▶ What to produce
Answer these short questions from the blog post on a dataset generator.
1. Which algorithm was the post originally supposed to be about?
2. Which Qlik function is used to generate as many rows as needed?
3. In the first product table, what shipping cost is listed for the product that weighs 12kg?

▶ Selected text
Introduction

This blog post was supposed to be about the Gradient Descent Algorithm. But now it is not. That will be my next post. 😊

Because, in my passion to understand how various Machine Learning Algorithms are working and how to implement them in Qlik Script, I am always in need of lots of different data sets. And there are many good data set out there, free to use, but I realized that I spent to much time understanding the data rather than understanding the algorithms. I want to be able to “ignore” the data in a way, but still understand if the result of the algorithm is good or not… I wanted to understand, test, and run the algorithm but avoid spending time on understanding the data.

Dataset Generator Makes Sense!

So, to make things easier for me I decided to create an app that can generate the data I need. I created a “Dataset Generator”!

To my big surprise, I am find my self not only use Qlik Sense Script for Machine Learning, I am now also using Qlik Script to generate the data I need to run the scripts for Machine Learning. 😊And this makes Sense!

The great thing with the “data set generator” is that I can decide what kind of data I want to try the algorithm on – how many fields, minimum and maximum values, how much “randomness” and “outliners”, etc, and also very important, I have complete understanding of what is the expected “truth”, since I am also first creating the “truth”, and I can instead focus on the result of the algorithm.

How to Code it

The basic functionality behind the dataset generator is very simple. I use the Qlik Function Autogenerate() to generate as many rows I need, then some math functions and particularly the rand() function to generate some random input data.

Let’s say I want to generate some product related data like this:

Product number Weight Shipping Cost
1 100kg 19$
2 12kg 2$
etc

What I want to do later is to train a Machine Learning algorithm on this data to be able to estimate a good Shipping Cost for new items:

Product number Weight Shipping Cost
1 67kg ?

Creating the table

First, we define a variable with input values like this to make it easier to generate random number with an interval and flexible decimal precision:

SET GenerateRandomNumber = 'round(Rand()*($2-$1)+$1,$3)';

Creating a random integer between 1 and 100 is then written like this:

$(GenerateRandomNumber(1,100,1))

▶ Data extract
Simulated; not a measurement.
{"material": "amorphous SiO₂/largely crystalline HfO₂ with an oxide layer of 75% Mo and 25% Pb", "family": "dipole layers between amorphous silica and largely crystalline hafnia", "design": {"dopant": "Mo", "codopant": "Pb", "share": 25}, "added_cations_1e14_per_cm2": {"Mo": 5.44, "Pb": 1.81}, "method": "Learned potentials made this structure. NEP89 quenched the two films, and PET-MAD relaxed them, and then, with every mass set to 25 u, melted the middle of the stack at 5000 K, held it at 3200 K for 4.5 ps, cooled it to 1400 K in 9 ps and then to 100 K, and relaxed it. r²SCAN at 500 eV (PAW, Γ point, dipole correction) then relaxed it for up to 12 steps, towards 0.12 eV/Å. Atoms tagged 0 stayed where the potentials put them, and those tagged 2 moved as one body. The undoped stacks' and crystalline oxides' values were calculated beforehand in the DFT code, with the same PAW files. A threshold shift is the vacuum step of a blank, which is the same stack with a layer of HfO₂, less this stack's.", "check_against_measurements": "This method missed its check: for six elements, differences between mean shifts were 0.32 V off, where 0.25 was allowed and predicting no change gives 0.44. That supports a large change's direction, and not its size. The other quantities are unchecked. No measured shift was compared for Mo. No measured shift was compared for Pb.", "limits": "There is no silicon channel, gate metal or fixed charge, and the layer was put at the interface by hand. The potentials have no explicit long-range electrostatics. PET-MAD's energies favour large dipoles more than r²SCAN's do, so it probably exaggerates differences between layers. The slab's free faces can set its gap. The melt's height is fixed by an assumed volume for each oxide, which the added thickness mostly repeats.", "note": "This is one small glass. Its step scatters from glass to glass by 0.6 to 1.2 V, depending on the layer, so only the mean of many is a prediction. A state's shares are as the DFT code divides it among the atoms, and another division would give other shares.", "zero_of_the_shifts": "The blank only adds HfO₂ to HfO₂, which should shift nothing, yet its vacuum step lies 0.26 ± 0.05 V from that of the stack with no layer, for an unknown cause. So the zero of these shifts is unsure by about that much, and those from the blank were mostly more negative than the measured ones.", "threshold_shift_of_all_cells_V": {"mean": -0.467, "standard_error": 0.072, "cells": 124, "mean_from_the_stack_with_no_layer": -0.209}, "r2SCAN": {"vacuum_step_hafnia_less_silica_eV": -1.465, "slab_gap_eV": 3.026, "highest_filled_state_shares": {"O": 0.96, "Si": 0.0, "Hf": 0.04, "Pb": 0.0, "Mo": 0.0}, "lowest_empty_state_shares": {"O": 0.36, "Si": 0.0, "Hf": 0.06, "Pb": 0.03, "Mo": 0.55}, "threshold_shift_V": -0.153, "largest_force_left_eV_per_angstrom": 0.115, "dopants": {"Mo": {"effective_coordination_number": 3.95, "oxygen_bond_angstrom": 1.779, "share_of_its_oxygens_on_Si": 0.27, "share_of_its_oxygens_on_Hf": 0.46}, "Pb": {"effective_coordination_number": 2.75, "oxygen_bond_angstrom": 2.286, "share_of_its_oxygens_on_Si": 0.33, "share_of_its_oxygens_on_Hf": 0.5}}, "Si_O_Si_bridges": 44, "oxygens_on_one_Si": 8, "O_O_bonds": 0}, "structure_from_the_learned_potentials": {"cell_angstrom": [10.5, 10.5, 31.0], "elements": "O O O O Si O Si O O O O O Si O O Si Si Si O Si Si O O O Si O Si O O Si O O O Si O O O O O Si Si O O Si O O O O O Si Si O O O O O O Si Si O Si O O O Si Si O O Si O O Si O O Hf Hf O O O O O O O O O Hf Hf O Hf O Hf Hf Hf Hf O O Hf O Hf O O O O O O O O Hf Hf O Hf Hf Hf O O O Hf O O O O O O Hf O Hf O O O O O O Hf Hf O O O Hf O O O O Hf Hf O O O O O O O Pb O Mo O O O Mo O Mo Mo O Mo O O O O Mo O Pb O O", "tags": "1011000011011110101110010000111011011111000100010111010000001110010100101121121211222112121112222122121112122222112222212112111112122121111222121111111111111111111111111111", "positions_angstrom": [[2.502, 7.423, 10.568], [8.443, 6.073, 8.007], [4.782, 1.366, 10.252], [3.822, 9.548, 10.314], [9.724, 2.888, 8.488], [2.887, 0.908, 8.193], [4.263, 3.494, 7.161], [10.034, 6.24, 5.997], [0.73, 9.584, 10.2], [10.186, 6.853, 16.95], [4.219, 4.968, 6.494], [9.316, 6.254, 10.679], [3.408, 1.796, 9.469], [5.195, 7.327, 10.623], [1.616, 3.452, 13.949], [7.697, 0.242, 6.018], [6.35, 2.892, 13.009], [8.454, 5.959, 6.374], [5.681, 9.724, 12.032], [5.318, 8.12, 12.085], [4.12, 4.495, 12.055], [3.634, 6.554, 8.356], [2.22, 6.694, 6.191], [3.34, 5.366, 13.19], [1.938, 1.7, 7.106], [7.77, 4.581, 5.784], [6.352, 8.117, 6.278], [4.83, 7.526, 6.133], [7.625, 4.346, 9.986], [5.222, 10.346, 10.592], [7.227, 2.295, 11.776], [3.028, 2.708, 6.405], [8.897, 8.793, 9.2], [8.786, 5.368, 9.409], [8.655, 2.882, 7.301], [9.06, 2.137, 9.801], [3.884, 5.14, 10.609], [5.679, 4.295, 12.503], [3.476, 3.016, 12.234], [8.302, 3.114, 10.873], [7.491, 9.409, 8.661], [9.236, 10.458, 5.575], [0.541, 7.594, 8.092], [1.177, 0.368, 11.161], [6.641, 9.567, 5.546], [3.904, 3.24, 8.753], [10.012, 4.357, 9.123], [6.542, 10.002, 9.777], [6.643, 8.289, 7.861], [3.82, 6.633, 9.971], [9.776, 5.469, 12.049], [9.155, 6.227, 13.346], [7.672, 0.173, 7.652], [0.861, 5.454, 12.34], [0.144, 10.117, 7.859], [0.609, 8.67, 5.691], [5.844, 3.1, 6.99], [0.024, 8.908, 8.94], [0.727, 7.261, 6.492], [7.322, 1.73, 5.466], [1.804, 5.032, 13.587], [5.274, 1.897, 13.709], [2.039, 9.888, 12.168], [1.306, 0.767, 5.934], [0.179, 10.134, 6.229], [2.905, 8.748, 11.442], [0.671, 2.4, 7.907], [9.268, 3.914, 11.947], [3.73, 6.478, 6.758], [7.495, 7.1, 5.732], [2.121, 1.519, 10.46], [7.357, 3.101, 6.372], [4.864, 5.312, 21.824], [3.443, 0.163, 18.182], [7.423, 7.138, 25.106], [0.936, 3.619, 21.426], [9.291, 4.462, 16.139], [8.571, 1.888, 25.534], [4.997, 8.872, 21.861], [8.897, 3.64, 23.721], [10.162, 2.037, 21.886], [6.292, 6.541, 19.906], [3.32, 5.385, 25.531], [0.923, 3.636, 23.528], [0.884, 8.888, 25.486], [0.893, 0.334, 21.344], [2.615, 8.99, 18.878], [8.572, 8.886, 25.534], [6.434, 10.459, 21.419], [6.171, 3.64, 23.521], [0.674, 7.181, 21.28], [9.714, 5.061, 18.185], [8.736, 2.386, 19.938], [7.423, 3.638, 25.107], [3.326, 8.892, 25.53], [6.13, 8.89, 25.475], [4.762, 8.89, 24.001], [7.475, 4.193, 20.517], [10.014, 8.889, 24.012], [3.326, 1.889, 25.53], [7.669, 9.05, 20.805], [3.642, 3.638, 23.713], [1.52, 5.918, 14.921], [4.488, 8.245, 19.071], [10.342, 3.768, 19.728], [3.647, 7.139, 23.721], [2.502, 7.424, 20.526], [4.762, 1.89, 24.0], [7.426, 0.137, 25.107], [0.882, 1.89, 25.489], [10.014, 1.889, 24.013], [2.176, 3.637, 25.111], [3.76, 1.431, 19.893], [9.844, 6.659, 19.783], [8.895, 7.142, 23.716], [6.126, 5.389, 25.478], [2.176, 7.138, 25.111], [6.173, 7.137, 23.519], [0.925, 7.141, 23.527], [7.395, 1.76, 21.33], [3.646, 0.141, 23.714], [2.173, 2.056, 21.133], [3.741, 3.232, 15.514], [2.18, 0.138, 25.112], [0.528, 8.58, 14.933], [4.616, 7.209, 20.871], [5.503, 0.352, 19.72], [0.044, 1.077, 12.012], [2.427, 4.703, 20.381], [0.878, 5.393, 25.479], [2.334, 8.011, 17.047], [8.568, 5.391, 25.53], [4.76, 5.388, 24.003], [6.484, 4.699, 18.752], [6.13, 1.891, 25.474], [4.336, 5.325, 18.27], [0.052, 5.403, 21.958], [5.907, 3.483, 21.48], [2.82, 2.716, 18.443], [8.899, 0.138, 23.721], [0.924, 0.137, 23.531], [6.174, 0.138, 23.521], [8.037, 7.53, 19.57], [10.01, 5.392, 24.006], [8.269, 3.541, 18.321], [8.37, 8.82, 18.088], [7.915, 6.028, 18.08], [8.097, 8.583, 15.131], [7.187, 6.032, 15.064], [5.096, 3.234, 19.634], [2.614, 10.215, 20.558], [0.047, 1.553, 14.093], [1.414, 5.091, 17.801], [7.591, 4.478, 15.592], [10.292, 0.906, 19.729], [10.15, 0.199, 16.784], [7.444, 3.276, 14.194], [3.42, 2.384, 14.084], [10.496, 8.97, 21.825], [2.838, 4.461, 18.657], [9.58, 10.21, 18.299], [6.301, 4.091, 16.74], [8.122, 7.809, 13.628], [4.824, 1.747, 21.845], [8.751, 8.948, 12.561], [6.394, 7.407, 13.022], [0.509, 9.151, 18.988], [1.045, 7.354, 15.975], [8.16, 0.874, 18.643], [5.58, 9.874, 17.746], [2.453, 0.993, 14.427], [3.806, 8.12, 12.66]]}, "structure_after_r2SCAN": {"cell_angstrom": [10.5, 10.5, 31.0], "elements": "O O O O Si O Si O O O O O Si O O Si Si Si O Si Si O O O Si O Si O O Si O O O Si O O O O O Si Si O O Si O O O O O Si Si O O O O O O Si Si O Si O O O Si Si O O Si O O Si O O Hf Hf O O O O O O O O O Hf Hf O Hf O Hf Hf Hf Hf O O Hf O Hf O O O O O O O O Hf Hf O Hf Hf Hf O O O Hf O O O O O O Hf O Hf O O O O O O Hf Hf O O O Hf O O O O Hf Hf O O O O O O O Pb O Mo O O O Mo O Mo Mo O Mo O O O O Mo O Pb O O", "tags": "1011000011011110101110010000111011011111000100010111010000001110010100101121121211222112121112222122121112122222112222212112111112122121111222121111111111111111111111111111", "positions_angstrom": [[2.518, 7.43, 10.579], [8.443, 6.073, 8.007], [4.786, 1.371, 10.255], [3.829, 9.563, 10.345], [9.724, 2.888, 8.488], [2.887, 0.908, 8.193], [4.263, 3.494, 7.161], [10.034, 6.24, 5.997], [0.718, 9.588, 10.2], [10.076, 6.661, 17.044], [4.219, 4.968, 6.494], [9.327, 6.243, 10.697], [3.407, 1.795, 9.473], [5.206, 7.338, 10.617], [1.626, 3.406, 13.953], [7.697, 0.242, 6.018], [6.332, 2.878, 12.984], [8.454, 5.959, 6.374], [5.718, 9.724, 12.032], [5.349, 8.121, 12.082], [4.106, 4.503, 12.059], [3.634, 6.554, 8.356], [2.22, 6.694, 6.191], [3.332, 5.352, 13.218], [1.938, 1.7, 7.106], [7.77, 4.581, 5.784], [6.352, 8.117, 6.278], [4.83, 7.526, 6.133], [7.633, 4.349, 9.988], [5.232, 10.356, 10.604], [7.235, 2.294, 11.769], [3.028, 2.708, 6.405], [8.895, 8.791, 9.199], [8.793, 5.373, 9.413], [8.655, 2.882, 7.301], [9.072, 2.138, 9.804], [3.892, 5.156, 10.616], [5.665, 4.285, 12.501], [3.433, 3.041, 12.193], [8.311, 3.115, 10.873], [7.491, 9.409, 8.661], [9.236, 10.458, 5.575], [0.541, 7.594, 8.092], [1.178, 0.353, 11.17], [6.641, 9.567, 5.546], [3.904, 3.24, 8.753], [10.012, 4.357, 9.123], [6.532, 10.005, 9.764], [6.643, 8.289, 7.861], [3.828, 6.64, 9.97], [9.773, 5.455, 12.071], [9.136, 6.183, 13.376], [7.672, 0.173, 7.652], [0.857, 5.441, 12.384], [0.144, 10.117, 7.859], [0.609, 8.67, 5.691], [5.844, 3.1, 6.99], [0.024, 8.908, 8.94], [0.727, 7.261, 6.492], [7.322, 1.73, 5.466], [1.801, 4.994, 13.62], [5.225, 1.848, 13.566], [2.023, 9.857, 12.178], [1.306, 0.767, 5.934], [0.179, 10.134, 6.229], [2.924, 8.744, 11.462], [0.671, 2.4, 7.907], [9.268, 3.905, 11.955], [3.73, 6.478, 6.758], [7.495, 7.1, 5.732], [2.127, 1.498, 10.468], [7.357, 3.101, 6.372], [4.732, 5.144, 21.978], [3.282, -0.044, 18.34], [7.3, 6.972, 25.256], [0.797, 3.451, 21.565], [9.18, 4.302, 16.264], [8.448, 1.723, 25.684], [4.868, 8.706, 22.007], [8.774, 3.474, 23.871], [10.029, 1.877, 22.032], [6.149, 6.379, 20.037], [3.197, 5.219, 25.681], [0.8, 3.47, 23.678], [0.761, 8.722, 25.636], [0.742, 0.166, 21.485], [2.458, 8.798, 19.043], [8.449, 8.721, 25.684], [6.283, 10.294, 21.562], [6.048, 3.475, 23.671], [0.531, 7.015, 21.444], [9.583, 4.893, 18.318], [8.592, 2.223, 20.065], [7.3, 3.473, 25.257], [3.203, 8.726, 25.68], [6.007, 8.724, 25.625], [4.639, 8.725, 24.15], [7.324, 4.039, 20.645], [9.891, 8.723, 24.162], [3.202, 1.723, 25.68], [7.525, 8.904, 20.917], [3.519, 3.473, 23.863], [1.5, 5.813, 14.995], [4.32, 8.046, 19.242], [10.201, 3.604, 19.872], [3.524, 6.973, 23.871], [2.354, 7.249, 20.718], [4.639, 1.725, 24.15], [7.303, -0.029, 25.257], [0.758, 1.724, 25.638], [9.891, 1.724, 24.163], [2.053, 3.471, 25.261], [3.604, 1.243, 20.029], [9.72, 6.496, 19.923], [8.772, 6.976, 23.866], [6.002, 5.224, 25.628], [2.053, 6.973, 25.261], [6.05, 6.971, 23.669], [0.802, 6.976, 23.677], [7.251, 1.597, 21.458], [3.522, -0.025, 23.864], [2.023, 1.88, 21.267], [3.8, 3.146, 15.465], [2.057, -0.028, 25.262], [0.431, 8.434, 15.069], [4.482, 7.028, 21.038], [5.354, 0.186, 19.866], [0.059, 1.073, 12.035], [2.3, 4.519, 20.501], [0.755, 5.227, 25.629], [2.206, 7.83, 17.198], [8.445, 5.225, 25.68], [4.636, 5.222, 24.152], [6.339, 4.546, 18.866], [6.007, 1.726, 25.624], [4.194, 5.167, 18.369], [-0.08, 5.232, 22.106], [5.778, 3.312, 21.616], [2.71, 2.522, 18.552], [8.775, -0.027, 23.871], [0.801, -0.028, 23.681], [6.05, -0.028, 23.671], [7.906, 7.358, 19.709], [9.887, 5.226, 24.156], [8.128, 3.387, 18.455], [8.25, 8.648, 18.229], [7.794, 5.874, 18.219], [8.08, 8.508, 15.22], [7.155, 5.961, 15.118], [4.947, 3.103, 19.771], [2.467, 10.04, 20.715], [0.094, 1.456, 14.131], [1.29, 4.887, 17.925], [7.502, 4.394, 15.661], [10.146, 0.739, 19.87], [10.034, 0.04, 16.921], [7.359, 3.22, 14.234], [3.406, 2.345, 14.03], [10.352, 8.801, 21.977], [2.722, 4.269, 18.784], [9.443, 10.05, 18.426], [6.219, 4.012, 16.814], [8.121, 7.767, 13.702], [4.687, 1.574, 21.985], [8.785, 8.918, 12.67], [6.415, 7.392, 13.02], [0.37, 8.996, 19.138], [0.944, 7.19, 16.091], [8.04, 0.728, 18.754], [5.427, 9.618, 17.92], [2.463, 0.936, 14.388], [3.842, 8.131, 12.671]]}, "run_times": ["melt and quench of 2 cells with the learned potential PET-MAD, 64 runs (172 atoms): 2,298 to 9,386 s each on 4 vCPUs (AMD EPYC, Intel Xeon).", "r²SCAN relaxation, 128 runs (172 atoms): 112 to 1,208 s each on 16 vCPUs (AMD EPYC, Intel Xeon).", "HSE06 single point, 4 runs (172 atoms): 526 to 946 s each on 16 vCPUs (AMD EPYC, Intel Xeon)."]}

▶ Response to the exercise
1. The Gradient Descent Algorithm
2. Autogenerate()
3. 2$